DAHD-YOLO: A New High Robustness and Real-Time Method for Smoking Detection
Jianfei Zhang, Chengwei Jiang
Abstract
Recent advancements in AI technologies have driven the extensive adoption of deep learning architectures for recognizing human behavioral patterns. However, the existing smoking behavior detection models based on object detection still have problems, including poor accuracy and insufficient real-time performance. Especially in complex environments, the existing models often struggle with erroneous detections and missed detections. In this paper, we introduce DAHD-YOLO, a model built upon the foundation of YOLOv8. We first designed the DBCA module to replace the bottleneck component in the backbone. The architecture integrates a diverse branch block and a contextual anchor mechanism, effectively improving the backbone network's ability to extract features. Subsequently, at the end of the backbone, we introduce adaptive fine-grained channel attention (AFGCA) to effectively facilitate the fusion of both overarching patterns and localized details. We introduce the ECA-FPN, an improved version of the feature pyramid network, designed to refine the extraction of hierarchical information and enhance cross-scale feature interactions.
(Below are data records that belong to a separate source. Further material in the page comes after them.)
Relaxed structures: Cr2Te3

Biaxial strain was applied to Cr2Te3 in the (11-20) plane. Positive strain is tensile. The atoms and the rest of the lattice relaxed, so that the only stress is the imposed one.

Cr2Te3 (R-3), -1% biaxial strain in the (11-20) plane, spin-polarized, relaxed in PBEsol:
{"group": "P-1", "cell": {"a": 6.73, "b": 6.73, "c": 7.066, "alpha": 61.9, "beta": 61.77, "gamma": 60.86}, "sites": [["Cr", "1a", 0, 0, 0], ["Cr", "1h", 0.5, 0.5, 0.5], ["Cr", "2i", 0.3295, 0.3292, 0.0117], ["Te", "2i", 0.0826, 0.4146, 0.7493], ["Te", "2i", 0.2486, 0.9137, 0.2514], ["Te", "2i", 0.4126, 0.7547, 0.749]]}

Cr2Te3 (R-3), -0.5% biaxial strain in the (11-20) plane, spin-polarized, relaxed in PBEsol:
{"group": "P-1", "cell": {"a": 6.748, "b": 6.748, "c": 7.102, "alpha": 61.8, "beta": 61.73, "gamma": 60.43}, "sites": [["Cr", "1a", 0, 0, 0], ["Cr", "1h", 0.5, 0.5, 0.5], ["Cr", "2i", 0.3294, 0.3293, 0.0118], ["Te", "2i", 0.0837, 0.4138, 0.75], ["Te", "2i", 0.2485, 0.9145, 0.2504], ["Te", "2i", 0.4128, 0.7532, 0.7498]]}

Cr2Te3 (R-3), +0.5% biaxial strain in the (11-20) plane, spin-polarized, relaxed in PBEsol:
{"group": "P-1", "cell": {"a": 6.744, "b": 6.787, "c": 7.156, "alpha": 90.26, "beta": 118.05, "gamma": 119.79}, "sites": [["Cr", "1a", 0, 0, 0], ["Cr", "1g", 0, 0.5, 0.5], ["Cr", "2i", 0.3419, 0.671, 0.0127], ["Te", "2i", 0.1633, 0.2493, 0.7514], ["Te", "2i", 0.1641, 0.4124, 0.2483], ["Te", "2i", 0.4984, 0.0855, 0.2485]]}

Cr2Te3 (R-3), +1% biaxial strain in the (11-20) plane, spin-polarized, relaxed in PBEsol:
{"group": "P-1", "cell": {"a": 6.72, "b": 6.807, "c": 7.175, "alpha": 90.52, "beta": 117.8, "gamma": 119.58}, "sites": [["Cr", "1a", 0, 0, 0], ["Cr", "1g", 0, 0.5, 0.5], ["Cr", "2i", 0.3422, 0.6712, 0.013], ["Te", "2i", 0.1632, 0.2503, 0.7521], ["Te", "2i", 0.1638, 0.4119, 0.2472], ["Te", "2i", 0.4991, 0.0861, 0.2476]]}

Cr2Te3 (R-3), +1% biaxial strain in the (11-20) plane, other dimensions held, spin-polarized, relaxed in PBEsol:
{"group": "P-1", "cell": {"a": 6.768, "b": 6.819, "c": 7.193, "alpha": 61.86, "beta": 61.94, "gamma": 60.25}, "sites": [["Cr", "1a", 0, 0, 0], ["Cr", "1h", 0.5, 0.5, 0.5], ["Cr", "2i", 0.3287, 0.3287, 0.0139], ["Te", "2i", 0.0849, 0.4115, 0.7533], ["Te", "2i", 0.252, 0.9135, 0.2466], ["Te", "2i", 0.4108, 0.7488, 0.7532]]}

Relaxed structures from a DFT study of an N dangling bond (backed by two Si) near the interface of Si3N4 on Si(001)

They can include metastable forms and reference structures, such as a clean host or a free molecule. Learned potentials proposed many of the starting structures, and made any amorphous part.

A reaction's end (H18N72Si163), relaxed in r2SCAN:
253
Lattice="11.5491 0 0 0 11.5491 0 0.5542 0.4135 28.1478" pbc="T T T"
N 6.89 3.568 0.031
N 11.431 4.994 0.123
N 6.59 10.625 0.096
H 0.12 5.97 0.263
H 5.352 8.127 0.27
N 4.197 0.205 0.547
N 4.043 3.929 0.464
Si 9.748 0.422 0.811
Si 9.782 8.439 0.928
Si 9.933 4.556 0.996
Si 2.492 3.417 1.138
Si 5.647 3.765 1.194
Si 2.582 11.481 1.208
Si 2.695 7.654 1.424
Si 5.697 11.417 1.392
Si 5.027 7.722 1.869
Si 9.989 2.35 2.212
Si 2.079 5.58 2.389
Si 9.811 6.385 2.393
Si 5.925 5.716 2.546
Si 9.671 10.16 2.469
Si 6.024 1.903 2.576
Si 2.15 9.634 2.593
Si 2.287 1.761 2.696
Si 5.761 9.678 2.907
Si 8.067 2.141 3.726
Si 0.219 2.125 3.79
Si 0.17 6.001 3.753
Si 7.919 6.026 3.786
Si 0.102 9.88 3.789
Si 3.95 5.755 3.902
Si 7.867 9.816 3.939
Si 4.164 1.917 4.046
Si 3.865 9.735 4.205
Si 0.193 4.067 5.143
Si 7.949 4.054 5.127
Si 0.181 7.908 5.148
Si 0.177 0.212 5.21
Si 7.909 0.242 5.217
Si 7.865 7.868 5.246
Si 4.071 3.905 5.316
Si 3.956 7.704 5.323
Si 4.023 0.115 5.495
Si 9.837 4.031 6.538
Si 9.816 0.166 6.607
Si 2.081 4.013 6.577
Si 6.042 4.014 6.571
Si 2.028 7.84 6.621
Si 5.941 7.825 6.6
Si 9.822 7.845 6.558
Si 2.029 0.193 6.693
Si 6.03 0.172 6.684
Si 9.813 2.13 7.933
Si 9.822 5.935 7.941
Si 2.056 2.139 7.998
Si 5.989 2.13 7.987
Si 2.068 5.922 7.962
Si 5.976 5.92 7.963
Si 5.979 9.744 7.975
Si 2.078 9.76 7.981
Si 9.813 9.755 7.955
Si 4.021 2.144 9.305
Si 7.914 2.139 9.33
Si 4.018 5.948 9.29
Si 7.895 5.941 9.315
Si 11.721 5.924 9.338
Si 7.89 9.729 9.342
Si 4.028 9.767 9.31
Si 11.696 2.141 9.354
Si 11.724 9.739 9.354
Si 4.024 0.176 10.602
Si 7.893 0.172 10.609
Si 11.721 0.168 10.63
Si 4.005 4.064 10.685
Si 7.883 4.061 10.719
Si 11.721 4.055 10.744
Si 4.021 7.84 10.701
Si 7.876 7.812 10.742
Si 11.733 7.811 10.747
Si 5.954 0.218 11.928
Si 2.108 0.2 11.961
Si 5.918 4.084 12.047
Si 9.802 11.667 11.968
Si 2.115 4.077 12.099
Si 9.801 4.07 12.092
Si 2.123 7.828 12.123
Si 5.921 7.825 12.102
Si 9.801 7.781 12.107
Si 5.883 2.125 13.313
Si 9.807 2.057 13.264
Si 2.075 9.852 13.332
Si 5.977 9.867 13.28
Si 2.147 2.101 13.354
Si 9.797 9.755 13.354
Si 2.142 5.93 13.603
Si 5.882 5.912 13.562
Si 9.804 5.918 13.593
Si 7.855 2.024 14.526
Si 11.726 2.025 14.592
Si 4.046 10.023 14.573
Si 7.863 9.738 14.677
Si 11.707 9.78 14.714

As 8.072 1.915 4.032
As 7.987 5.583 4.02
As 7.824 -5.921 4.165
As 4.799 -5.553 5.414
As 4.838 -1.815 5.382
As 11.657 0.03 5.416
As 4.809 1.913 5.44
As 4.822 5.604 5.446
Se 9.418 0.009 6.203
Se 9.448 -3.68 6.329
Se 9.429 3.802 6.283
Se 2.657 -1.799 6.363
Se 2.61 1.829 6.368
Se 5.824 -3.695 6.698
Se 5.849 0.057 6.678
Se 5.812 7.494 6.715
Se 5.733 -7.445 6.779
Se 5.737 3.76 6.84
As 3.353 0.11 8.131
As 10.159 1.91 8.06
As 3.416 -3.656 8.19
As 10.224 -1.869 8.155
As 3.334 3.889 8.292
Se 7.944 -1.826 9.167
Se 1.107 0.067 9.158
Se 7.856 1.929 9.159
Se 7.953 5.663 9.173
Se 7.841 -5.422 9.35

A periodic cell (20 As, 1 N and 30 Se atoms, charge +1, net moment 2 μB), relaxed in HSE06:
51
Lattice="-0.8078 0 9.4708 6.8407 -9.333 0.0162 6.8407 9.333 0.0162" pbc="T T T"
Se 4.978 -5.596 0.298
Se 5.158 -1.836 0.266
Se 5.155 1.843 0.263
Se 4.974 5.597 0.297
Se 11.755 -0.002 0.357
N 2.333 0 0.453
As 9.548 -3.736 1.312
As 9.465 0.001 1.296
As 9.553 3.739 1.311
As 2.854 -1.705 1.382
As 2.85 1.71 1.382
Se 7.009 0.003 2.741
Se 7.232 7.49 2.75
Se 7.236 -7.492 2.751
Se 7.087 -3.798 2.768
Se 7.088 3.799 2.764
Se 10.207 -1.865 3.15
Se 10.208 1.865 3.151
Se 3.544 -3.753 3.278
Se 3.566 0 3.301
Se 3.545 3.754 3.274
As 8.137 -5.624 4.136
As 7.992 -1.882 4.056
As 1.291 -0.001 4.138
As 7.992 1.882 4.055
As 8.132 5.625 4.132
As 4.686 -5.603 5.309
As 4.686 5.604 5.312
As 4.75 -1.988 5.362
As 11.647 -0.001 5.424
As 4.751 1.988 5.361
Se 2.581 -1.919 6.273
Se 9.428 0.002 6.324
Se 2.58 1.919 6.268
Se 9.357 -3.735 6.35
Se 9.36 3.737 6.358
Se 5.75 -3.822 6.65
Se 5.759 -7.451 6.696
Se 5.744 3.821 6.655
Se 5.757 7.45 6.7
Se 5.653 0.003 6.846
As 3.292 -3.731 8.152
As 10.155 -1.877 8.179
As 3.66 -0.001 8.196
As 10.158 1.877 8.177
As 3.287 3.726 8.155
Se 0.281 0.002 8.677
Se 7.901 -5.773 9.223
Se 7.865 -1.919 9.179
Se 7.868 1.92 9.178
Se 7.907 5.768 9.221

A periodic cell (20 As, 1 N and 30 Se atoms, charge +2, net moment 1 μB), relaxed in DD-RSH-CAM:
51
Lattice="-0.8078 0 9.4708 6.8407 -9.333 0.0162 6.8407 9.333 0.0162" pbc="T T T"
Se 12.243 -0.024 0.211
Se 5.036 -5.514 0.277
Se 5.027 -1.787 0.284
Se 5.017 1.807 0.272
Se 5.021 5.515 0.269
N 2.019 -0.006 0.523
As 9.583 -3.768 1.344
As 9.431 0.004 1.279
As 9.589 3.773 1.337
As 2.622 -1.666 1.413
As 2.607 1.665 1.415
Se 7.347 0.009 2.529
Se 7.175 -7.488 2.836
Se 7.167 -3.772 2.799
Se 7.162 3.779 2.761
Se 7.174 7.474 2.836
Se 10.365 -1.921 3.2
Se 10.354 1.928 3.216
Se 3.549 -3.701 3.275
Se 3.49 0 3.266
Se 3.547 3.696 3.259
As 8.188 -1.973 4.119
As 8.147 1.942 4.067
As 8.152 -5.654 4.181
As 8.142 5.643 4.17
As 1.294 -0.004 4.268
As 4.672 -5.525 5.24
As 4.663 5.526 5.228
As 4.707 -1.952 5.355
As 11.667 0.005 5.362
As 4.71 1.952 5.361
Se 2.496 -1.93 6.219
Se 2.49 1.924 6.207
Se 9.331 -3.678 6.3
Se 9.5 0.007 6.362
Se 9.355 3.688 6.35
Se 5.781 -7.382 6.614
Se 5.772 7.377 6.607
Se 5.713 -3.745 6.661
Se 5.695 3.759 6.667
Se 5.55 0.007 6.902
As 10.293 -1.942 8.072
As 10.29 1.966 8.072
As 3.295 -3.658 8.24
As 3.516 -0.002 8.184
As 3.275 3.653 8.247
Se -0.039 -0.01 8.724
Se 7.944 -1.861 9.208
Se 7.946 1.88 9.202
Se 7.851 5.708 9.243
Se 7.832 -5.712 9.253

A periodic cell (20 As, 1 N and 30 Se atoms, charge +1), relaxed in DD-RSH-CAM:
51
Lattice="-0.8078 0 9.4708 6.8407 -9.333 0.0162 6.8407 9.333 0.0162" pbc="T T T"
Se 12.325 -0.181 0.226
Se 5.123 -5.446 0.27
Se 5.121 -1.733 0.277
Se 5.009 1.886 0.303
Se 5.053 5.527 0.318
N 2.09 -0.172 0.515
As 9.654 3.799 1.152
As 9.387 -3.739 1.338
As 2.682 -1.803 1.301
As 9.335 -0.095 1.437
As 2.566 1.423 1.456
Se 7.244 0.26 2.559
Se 7.193 3.862 2.72
Se 7.179 -3.876 2.806
Se 7.188 7.415 2.848
Se 7.143 -7.643 2.86
Se 3.528 3.645 3.235
Se 10.213 -1.814 3.271
Se 3.493 0.013 3.291
Se 10.367 1.986 3.345
Se 3.617 -3.707 3.384
As 8.079 1.993 4.052
As 8.136 5.615 4.169
As 8.202 -5.818 4.251
As 1.293 -0.09 4.309
As 8.159 -2.266 4.369
As 4.621 -5.565 5.092
As 4.61 5.519 5.142
As 4.753 -1.979 5.31
As 11.547 0.039 5.28
As 4.659 1.996 5.321
Se 9.198 -3.734 6.097
Se 2.434 1.916 6.183
Se 2.584 -1.887 6.261
Se 9.425 0.075 6.394
Se 9.419 3.748 6.426
Se 5.784 -7.454 6.488
Se 5.785 -3.703 6.639
Se 5.623 3.843 6.606
Se 5.663 7.341 6.628
Se 5.591 0.13 6.865
As 10.234 1.935 7.949
As 3.514 -3.677 8.165
As 10.547 -1.925 8.219
As 3.588 0.012 8.166
As 3.234 3.696 8.382
Se 0.009 0.224 8.715
Se 8.003 1.982 9.122
Se 7.952 5.737 9.134
Se 7.776 -5.482 9.262
Se 7.816 -1.812 9.371

A periodic cell (20 As, 1 N and 30 Se atoms, net moment 1 μB), relaxed in DD-RSH-CAM:
51
Lattice="-0.8078 0 9.4708 6.8407 -9.333 0.0162 6.8407 9.333 0.0162" pbc="T T T"
Se 5.028 -5.659 0.206
Se 11.884 0.085 0.228
Se 5.115 5.69 0.224
Se 5.09 -1.876 0.328
Se 4.993 2.008 0.377
As 9.59 0.127 1.222
As 2.808 -1.843 1.298
As 2.697 1.961 1.327
As 9.565 3.756 1.259
As 9.468 -3.509 1.487
N 7.868 -3.078 2.493
Se 7.031 -7.707 2.734
Se 6.626 -4.343 2.714
Se 7.147 0.096 2.697
Se 7.089 3.754 2.656
Se 7.116 7.435 2.652
Se 10.458 -1.732 3.141
Se 3.412 -3.701 3.242
Se 3.481 0.034 3.202
Se 10.313 1.908 3.173
Se 3.171 3.835 3.31
As 8.186 -1.853 3.888
As 8.08 1.907 4.047
As 7.994 5.581 4.032
As 1.243 -0.138 4.064
As 7.821 -5.915 4.179
As 4.792 -5.553 5.399
As 4.831 -1.814 5.37
As 11.649 0.031 5.4
As 4.801 1.912 5.43
As 4.812 5.605 5.433
Se 9.404 0.008 6.2
Se 9.436 -3.679 6.326
Se 9.416 3.801 6.278
Se 2.645 -1.799 6.353
Se 2.598 1.837 6.364
Se 5.816 -3.697 6.699
Se 5.838 0.057 6.684
Se 5.803 7.496 6.713
Se 5.724 -7.447 6.776
Se 5.728 3.761 6.837
As 3.362 0.106 8.133
As 10.162 1.909 8.06
As 3.422 -3.658 8.183
As 10.228 -1.865 8.152
As 3.338 3.883 8.281
Se 7.939 -1.823 9.168
Se 1.1 0.068 9.161
Se 7.848 1.931 9.163
Se 7.949 5.663 9.179
Se 7.833 -5.429 9.352

A periodic cell (20 As, 1 N and 30 Se atoms, charge -3), relaxed in DD-RSH-CAM:
51
Lattice="-0.8078 0 9.4708 6.8407 -9.333 0.0162 6.8407 9.333 0.0162" pbc="T T T"
Se 5.139 -5.542 0.234
Se 5.16 -1.716 0.321
Se 11.909 -0.125 0.288
Se 4.915 1.973 0.319
Se 4.843 5.493 0.42
As 9.379 -3.652 1.232
As 9.705 3.693 1.163
As 9.684 0.118 1.324
As 2.971 -1.684 1.378
As 2.65 1.748 1.595
Se 6.729 -3.306 2.523
Se 7.049 -7.83 2.756
Se 7.212 0.225 2.823
Se 7.294 3.74 2.965
Se 7.138 7.171 2.969
Se 3.636 0.059 3.058
Se 10.248 -1.91 3.243
Se 10.606 1.849 3.179
Se 3.096 3.719 3.32
Se 3.693 -3.648 3.41
N 6.64 -4.72 3.713
As 8.011 -1.754 4.019
As 8.419 1.899 4.163
As 7.819 -5.994 4.341
As 0.806 -0.234 4.349
As 8.258 5.506 4.389
As 5.107 -5.069 4.839
As 12.107 -0.165 5.267
As 4.566 5.546 5.353
As 4.667 -1.652 5.458
As 4.557 1.919 5.476
Se 9.213 -3.724 6.287
Se 2.465 -1.845 6.374
Se 9.421 3.681 6.434
Se 9.304 0.01 6.468
Se 2.353 1.767 6.472
Se 5.805 -3.481 6.596
Se 5.831 -7.739 6.738
Se 5.603 3.725 6.721
Se 5.737 7.249 6.726
Se 5.673 0.179 6.83
As 10.357 1.799 7.764
As 3.354 -3.893 8.088
As 10.104 -1.71 8.112
As 3.352 0.115 8.273
As 3.136 3.796 8.283
Se 7.698 -5.497 9.198
Se 7.834 -1.738 9.232
Se 7.982 5.511 9.18
Se 1.024 -0.117 9.331
Se 7.925 1.908 9.321

A periodic cell (20 As, 1 N and 30 Se atoms, charge +1, net moment 2 μB), relaxed in DD-RSH-CAM:
51
Lattice="-0.8078 0 9.4708 6.8407 -9.333 0.0162 6.8407 9.333 0.0162" pbc="T T T"
Se 4.983 -5.597 0.293
Se 5.163 -1.839 0.266
Se 5.16 1.847 0.263
Se 4.98 5.597 0.292
Se 11.756 -0.002 0.356
N 2.336 0 0.455
As 9.539 -3.738 1.312
As 9.454 0.001 1.299
As 9.543 3.741 1.311
As 2.844 -1.703 1.382
As 2.84 1.707 1.382
Se 7.013 0.002 2.739
Se 7.243 -7.493 2.755
Se 7.096 -3.802 2.769
Se 7.097 3.803 2.765
Se 7.24 7.491 2.753
Se 10.218 -1.864 3.155
Se 10.22 1.864 3.156
Se 3.559 -3.75 3.279
Se 3.581 0 3.305
Se 3.56 3.751 3.276
As 7.997 -1.883 4.067
As 7.998 1.883 4.065
As 8.142 5.628 4.147
As 8.147 -5.628 4.151
As 1.301 -0.001 4.154
As 4.676 -5.603 5.297
As 4.746 -1.987 5.346
As 4.747 1.987 5.345
As 4.677 5.604 5.299
As 11.646 -0.001 5.417
Se 9.341 -3.735 6.342
Se 2.572 -1.911 6.271
Se 9.419 0.001 6.316
Se 2.57 1.912 6.265
Se 9.344 3.736 6.35
Se 5.755 -7.452 6.704
Se 5.741 -3.82 6.652
Se 5.735 3.82 6.657
Se 5.753 7.451 6.707
Se 5.656 0.003 6.835
As 3.3 -3.729 8.151
As 10.159 -1.876 8.175
As 3.662 -0.001 8.191
As 10.162 1.876 8.174
As 3.296 3.724 8.153
Se 0.28 0.002 8.681
Se 7.894 -5.774 9.226
Se 7.855 -1.917 9.181
Se 7.859 1.918 9.179
Se 7.899 5.769 9.224

A periodic cell (20 As and 30 Se atoms), relaxed in DD-RSH-CAM:
50
Lattice="-0.8078 0 9.4708 6.8407 -9.333 0.0162 6.8407 9.333 0.0162" pbc="T T T"
Se 11.894 -0.037 0.224
Se 5.067 -5.638 0.26
Se 5.061 -1.831 0.265
Se 4.978 1.921 0.275
Se 4.935 5.595 0.337
As 2.763 -1.866 1.252
As 2.655 1.822 1.306
As 9.586 3.744 1.311
As 9.494 -3.783 1.41
As 9.345 -0.012 1.426
Se 7.099 -7.538 2.714
Se 7.168 0.07 2.699
Se 7.155 3.806 2.675
Se 7.132 7.446 2.681
Se 7.129 -3.814 2.907
Se 3.467 0.006 3.143
Se 3.457 3.677 3.139
Se 3.515 -3.688 3.218
Se 10.327 -1.906 3.222
Se 10.296 1.902 3.323
As 1.235 -0.044 4.036
As 8.101 -5.721 4.148
As 8.025 1.903 4.062
As 8.106 5.629 4.064
As 8.256 -2.121 4.37
As 4.726 -5.642 5.302
As 4.757 5.595 5.325
As 4.845 -1.869 5.376
As 11.564 -0.022 5.382
As 4.81 1.871 5.413
Se 9.292 -3.761 6.11
Se 2.622 -1.865 6.296
Se 9.358 -0.004 6.306
Se 2.574 1.832 6.251
Se 9.405 3.759 6.317
Se 5.724 -7.492 6.682
Se 5.792 -3.745 6.674
Se 5.798 0.022 6.744
Se 5.713 3.789 6.745
Se 5.682 7.412 6.72
As 3.38 -3.801 8.079
As 3.356 -0.057 8.133
As 10.225 1.814 8.242
As 10.125 -1.779 8.259
As 3.293 3.701 8.266
Se 1.046 -0.063 9.134
Se 7.816 -5.6 9.227
Se 7.939 5.558 9.17
Se 7.788 -1.798 9.307
Se 7.883 1.896 9.259

A periodic cell (20 As, 1 N and 30 Se atoms, charge +3), relaxed in HSE06:
51
Lattice="-0.8078 0 9.4708 6.8407 -9.333 0.0162 6.8407 9.333 0.0162" pbc="T T T"
Se 5.03 -5.555 0.212
Se 11.955 0.012 0.164
Se 5.025 5.585 0.237
Se 4.925 -1.814 0.298
Se 4.91 1.816 0.33
As 9.52 -3.642 1.267
As 9.526 3.662 1.281
As 9.642 0.001 1.365
As 2.518 -1.981 1.508
As 2.533 1.996 1.503
Se 7.089 -3.641 2.634
Se 7.004 -7.412 2.66
Se 7.254 0.005 2.657
Se 7.112 3.648 2.66
Se 7.023 7.428 2.669
Se 3.287 0.022 3.112
Se 10.362 -1.899 3.233
Se 3.325 -3.64 3.291
Se 10.384 1.889 3.252
Se 3.305 3.661 3.272
As 7.882 -5.508 4.034
As 8.129 -1.853 4.045
As 1.083 0.015 4.006
As 8.151 1.847 4.062
As 7.913 5.514 4.058
As 4.89 -5.545 5.425
As 5.221 -1.811 5.429
As 11.666 0.009 5.356
As 5.233 1.835 5.433
As 4.933 5.555 5.448
Se 2.844 -1.593 6.111
Se 2.853 1.635 6.119
Se 9.507 -3.803 6.246
Se 9.475 3.805 6.24
Se 9.468 0 6.285
Se 5.795 -7.449 6.716
Se 5.812 7.469 6.735
Se 5.858 -3.7 6.838
Se 6.004 0.01 6.848
Se 5.894 3.711 6.851
N 2.935 0.019 6.997
As 10.256 -1.816 8.11
As 10.241 1.833 8.108
As 3.265 -3.85 8.18
As 3.268 3.884 8.182
As 2.982 0.004 8.822
Se 7.829 -5.469 9.201
Se 7.934 -1.8 9.236
Se 7.929 1.825 9.248
Se 7.818 5.482 9.239
Se 0.695 -0.013 9.361

A periodic cell (20 As, 1 N and 30 Se atoms, charge +2, atomic moments summing to 0.7 μB), relaxed in HSE06:
51
Lattice="-0.8078 0 9.4708 6.8407 -9.333 0.0162 6.8407 9.333 0.0162" pbc="T T T"
Se 12.28 -0.023 0.2
Se 5.035 -5.503 0.281
Se 5.009 -1.783 0.28
Se 5.004 1.799 0.273
Se 5.017 5.504 0.273
N 2.021 -0.004 0.512
As 9.447 0.005 1.249
As 9.608 -3.779 1.358
As 2.623 -1.668 1.417
As 2.613 1.669 1.419
As 9.615 3.787 1.351
Se 7.362 0.006 2.492
Se 7.166 -7.488 2.832
Se 7.168 -3.77 2.791
Se 7.156 3.783 2.75
Se 7.163 7.479 2.828
Se 10.359 -1.927 3.199
Se 10.351 1.933 3.215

The decoupled detection head is also updated via the reparameterization approach. The wise-powerful intersection over union (Wise-PIoU) is adopted as the new bounding box regression loss function, resulting in quicker convergence speed and improved detection outcomes. Our system achieves superior results compared to existing models using a self-constructed smoking detection dataset, reducing computational complexity by 23.20% while trimming the model parameters by 33.95%. Moreover, the mAP50 of our model has increased by 5.1% compared to the benchmark model, reaching 86.0%. Finally, we deploy the improved model on the RK3588. After optimizations such as quantization and multi-threading, the system achieves a detection rate of 50.2 fps, addressing practical application demands and facilitating the precise and instantaneous identification of smoking activities.